_EXTRACT TO READ_
This was published 3 months ago
Opinion
The US is losing patience with China
Stephen Bartholomeusz
Senior business columnistThe combination of China’s internal imbalances and Xi Jinping’s increasingly assertive geopolitical ambitions has led to increasing overcapacity in strategically sensitive industries and the exporting of goods and trade tensions around the world.
When China’s property sector imploded nearly three years ago, an implosion that overlapped a crackdown on the leaders of China’s then-booming technology sector, Beijing had nowhere to turn to sustain growth but manufactured exports.
Xi appears to have an aversion to any large-scale effort to stimulate domestic confidence and consumption, which have been undermined by the collapse in the property sector, apparently seeing government spending to lift consumption as wasteful. China’s demand for infrastructure investment had already been satiated.
So, Beijing’s industry strategies switched focus to boosting manufacturing investment, particularly in strategic sectors like solar, electric vehicles, and semiconductors, where China seeks global dominance.
The result has been significant levels of manufacturing industry overcapacity.
The average level of capacity utilisation in OECD economies is about 80 per cent. In China, the overall level in the first quarter of this year was 73.8 per cent but in solar it was 23 per cent, batteries less than 50 per cent and electric vehicles 65 per cent.
The utilisation rate for EVs was boosted by the success of companies like BYD, whose plants are operating at rates above 80 per cent, with the average utilisation rate in the sector below 50 per cent. As recently as 2017, the utilisation rate for China’s EV plants was almost 85 per cent.
The response to that excess capacity hasn’t been what would be expected in Western economies, where there would be plant closures, job losses, company failures, and industry consolidation.
Instead, China is trying to export that problem, with the volume of its exports rising 11.5 per cent in the March quarter but the value of those exports increasing only 1.5 per cent. The volume of exports of EVs was up 20 per cent in the quarter with exports of solar batteries increasing 30 per cent and semiconductors 25 per cent.
How should overcapacity be defined and why, given that most economies have some form of industry policy and some level of subsidies for strategic industries, should China’s be such a concern that it has ignited an expanding protectionist backlash from Beijing’s trading partners.

_WORK REQUEST_
Say whether each statement agrees with the article on China's overcapacity above, answering yes or no and quoting the deciding words: (a) Beijing's industry strategies shifted toward increasing manufacturing investment; (b) BYD's plants are running at less than half of their capacity; (c) the value of China's exports grew faster than their volume in the March quarter.

_DATA PROVIDED_

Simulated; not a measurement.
{"formula": "Y2Bi2O7", "space_group": "P2_1", "property": "relaxed structure and formation energy", "method": {"name": "r²SCAN", "program": "dft", "known_error": "On oxides and halides in our tests, it missed measured formation enthalpies by 0.07 eV per atom and volumes by 1% on average. Its competing phases and elements may have used any of our builds. Put on one zero, their energies agreed within 0.13 meV per atom in nine of ten, but about one magnetic run in fifty ended in another state."}, "notes": ["A learned potential took the relaxation's first steps, and DFT finished it. No distortion of lower symmetry was looked for, except any that an order of spins or orbitals brings, so the crystal may be unstable against one.", "The values with spin–orbit coupling rest on a further run, with no atom moved. All the others leave it out. In our tests on four compounds of Pb, formation energies lay 0.12 eV per atom below measured enthalpies on average without the coupling, and 0.03 below with it.", "The hull is built from a list of measured and predicted phases of these elements, in the same method. Most of those were relaxed by a learned potential and then loosely by DFT, which in a few left the potential's cell as it was.", "In our tests the cohesive energies of 22 transition metals missed by 0.4 eV per atom on average, and a compound carries its elements' errors in proportion.", "Without spin–orbit coupling, which lowers free atoms of Tl, Pb, Bi and Po, the cohesive energy is too high.", "A label such as Y1 counts that element's sites, in the structure's order.", "The formation energy is relative to hcp Y (ferromagnetic in r²SCAN, unlike the real metal; the moments lower that metal by about 40 meV per Y atom), rhombohedral Bi and O₂ molecules.", "The gap in r²SCAN is typically 20 to 30% too narrow, by our tests."], "structure": {"cell": {"a": 8.407, "b": 5.556, "c": 13.847, "beta": 98.23}, "sites": [["Y", "2a", 0.1226, 0, 0.0432], ["Y", "2a", 0.2721, 0.4428, 0.8702], ["Y", "2a", 0.3116, 0.8717, 0.6494], ["Y", "2a", 0.3209, 0.4459, 0.4519], ["Bi", "2a", 0.0061, 0.931, 0.7918], ["Bi", "2a", 0.0081, 0.4243, 0.5993], ["Bi", "2a", 0.3529, 0.9379, 0.2923], ["Bi", "2a", 0.4294, 0.4512, 0.154], ["O", "2a", 0.0499, 0.2257, 0.9053], ["O", "2a", 0.1023, 0.7177, 0.9246], ["O", "2a", 0.1195, 0.7049, 0.522], ["O", "2a", 0.141, 0.6971, 0.33], ["O", "2a", 0.1439, 0.5886, 0.7219], ["O", "2a", 0.1635, 0.1692, 0.3759], ["O", "2a", 0.2127, 0.2267, 0.5837], ["O", "2a", 0.2118, 0.2551, 0.1756], ["O", "2a", 0.3096, 0.7795, 0.1411], ["O", "2a", 0.3329, 0.0815, 0.8129], ["O", "2a", 0.3792, 0.3149, 0.0172], ["O", "2a", 0.4404, 0.5465, 0.3123], ["O", "2a", 0.4527, 0.6426, 0.7853], ["O", "2a", 0.4648, 0.7017, 0.5518]], "relaxed_in": "r²SCAN", "before_relaxation": {"source": "a calculated one from the Alexandria database", "space_group": "P2_1", "cell": {"a": 8.522, "b": 5.63, "c": 13.987, "beta": 98.36}, "sites": [["Y", "2a", 0.1169, 0, 0.0436], ["Y", "2a", 0.2735, 0.4535, 0.8705], ["Y", "2a", 0.3136, 0.8897, 0.6487], ["Y", "2a", 0.3213, 0.4611, 0.4519], ["Bi", "2a", 0.0041, 0.9379, 0.7917], ["Bi", "2a", 0.0086, 0.4422, 0.5996], ["Bi", "2a", 0.3515, 0.9567, 0.291], ["Bi", "2a", 0.4314, 0.4666, 0.1537], ["O", "2a", 0.0555, 0.2328, 0.9077], ["O", "2a", 0.1029, 0.7226, 0.9246], ["O", "2a", 0.1224, 0.7219, 0.5219], ["O", "2a", 0.1373, 0.7116, 0.3284], ["O", "2a", 0.1455, 0.6143, 0.7221], ["O", "2a", 0.1638, 0.1889, 0.3721], ["O", "2a", 0.2144, 0.2431, 0.5819], ["O", "2a", 0.2142, 0.2629, 0.1716], ["O", "2a", 0.3084, 0.7945, 0.1404], ["O", "2a", 0.3281, 0.0965, 0.8082], ["O", "2a", 0.3945, 0.3441, 0.014], ["O", "2a", 0.4393, 0.5642, 0.3136], ["O", "2a", 0.4516, 0.656, 0.7833], ["O", "2a", 0.4676, 0.7128, 0.5531]]}}, "values": {"formation_energy_eV_per_atom": -2.321, "energy_above_hull_meV_per_atom": 76, "cohesive_energy_eV_per_atom": 5.29, "band_gap_eV": 1.63, "gap_is_direct": false, "least_direct_gap_eV": 1.65, "density_g_per_cm3": 7.34, "volume_Å3_per_atom": 14.55, "magnetic_order": "none", "formation_energy_with_spin_orbit_eV_per_atom": -2.235, "band_gap_with_spin_orbit_eV": 1.65, "least_direct_gap_with_spin_orbit_eV": 1.66, "dimensions_of_bonding": 3, "is_polar": true, "nearest_neighbours_Å": {"Bi–O": 2.03, "Y–O": 2.2}, "neighbours": {"Y1": "7 O (6 at 2.26 to 2.35 and 1 at 2.84 Å)", "Y2": "6 O at 2.22 to 2.33 Å [YO₆ octahedron, angles 69 to 114°]", "Y3": "7 O at 2.21 to 2.53 Å and 3 Bi (1 at 3.26, 1 at 3.47 and 1 at 3.56 Å)", "Y4": "7 O at 2.20 to 2.52 Å", "Bi1": "7 O (5 at 2.18 to 2.49 and 2 at 2.85 to 2.93 Å) and 5 Y at 3.47 to 3.68 Å [1 more O at 3.52 Å]", "Bi2 and Bi4": "6 O at 2.03 to 2.24 Å [BiO₆ octahedron, uneven bonds, angles 77 to 113°]", "Bi3": "7 O at 2.25 to 2.87 Å", "O1 and O2": "1 Bi at 2.24 to 2.26 Å and 3 Y at 2.26 to 2.34 Å", "O3": "2 Bi at 2.18 and 2.22 Å and 2 Y at 2.40 and 2.52 Å", "O4": "3 Bi (1 at 2.11, 1 at 2.35 and 1 at 2.44 Å) and 1 Y at 2.52 Å", "O5 and O13": "2 Bi (1 at 2.10 to 2.11 and 1 at 2.37 to 2.49 Å) and 2 Y at 2.32 to 2.43 Å", "O6": "3 Bi (1 at 2.05, 1 at 2.46 and 1 at 2.93 Å) and 1 Y at 2.20 Å", "O7": "1 Bi at 2.08 Å and 2 Y at 2.28 and 2.47 Å", "O8": "3 Bi (1 at 2.18, 1 at 2.19 and 1 at 2.56 Å) and 1 Y at 2.35 Å", "O9": "2 Bi at 2.08 and 2.25 Å and 1 Y at 2.28 Å", "O10": "2 Bi at 2.11 and 2.85 Å and 2 Y at 2.24 and 2.53 Å", "O11": "1 Bi at 2.03 Å and 2 Y at 2.22 and 2.84 Å", "O12": "2 Bi at 2.24 and 2.30 Å and 2 Y at 2.29 and 2.37 Å", "O14": "3 Y (1 at 2.21, 1 at 2.22 and 1 at 2.26 Å) and 1 Bi at 2.87 Å"}, "shortest_distances_of_other_pairs_Å": {"Bi–Bi": 3.43, "Y–Y": 3.56}, "lowest_mixture_of_other_formulas": [{"formula": "Y3BiO7", "space_group": "P-1", "share_of_atoms": 0.667, "formation_energy_eV_per_atom": -2.997, "structure_is_by_analogy": true}, {"formula": "Bi4O7", "space_group": "P-1", "share_of_atoms": 0.333, "formation_energy_eV_per_atom": -1.197, "structure_is_from": "the Materials Project"}], "energy_above_that_mixture_meV_per_atom": 76}, "notes_on_the_results": {"notes": ["Through its 6 to 7 O, each Y shares a face with 0 to 1 Bi, edges with 2 to 4 Y and 2 to 5 Bi, and corners with 1 to 3 Y and 2 to 5 Bi. Through its 6 to 7 O, each Bi shares a face with 0 to 1 Y, edges with 1 to 6 Y and 2 to 4 Bi, and corners with 1 to 5 Y and 1 to 4 Bi.", "Another structure of this formula, one from the Materials Project in space group P2_1 too but with its atoms arranged differently, lies 39 meV per atom above the crystal.", "No moments survive from a start with parallel spins.", "The band gap is indirect, from the zone-boundary point k = (0, 0.5, 0) to the zone-boundary point k = (0, 0, 0.5). The least direct gap lies at Γ. Here k is in the reciprocal axes of the conventional cell."]}, "run_times": {"relaxation_and_ground_state": ["The learned potential PET-MAD, first guess at the structure, which DFT may not use (44 atoms): 17 s on 4 vCPUs (Intel Xeon).", "r²SCAN single point, 2 runs (44 atoms): 28 s (18 k-points, spin-polarised) and 38 s (72 k-points) on 16 vCPUs (AMD EPYC).", "r²SCAN single point (44 atoms, 12 k-points): 43 s on 4 vCPUs (AMD EPYC).", "r²SCAN relaxation (44 atoms, 18 k-points, 10 steps): 57 s on 16 vCPUs (AMD EPYC).", "r²SCAN single point with band energies, 3 runs (44 atoms, 18 k-points): from 22 s (bands at 11 k-points) to 48 s (bands at 43 k-points) on 16 vCPUs (AMD EPYC), summing to 1.8 min.", "r²SCAN+SOC single point with band energies (44 atoms, 12 k-points, bands at 12 k-points): 64 s on 16 vCPUs (AMD EPYC).", "Together these used 83 vCPU-minutes."]}}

_ANSWER FOR THIS EXERCISE_
(a) Yes: "Beijing’s industry strategies switched focus to boosting manufacturing investment".
(b) No: "BYD, whose plants are operating at rates above 80 per cent".
(c) No: "the volume of its exports rising 11.5 per cent in the March quarter but the value of those exports increasing only 1.5 per cent".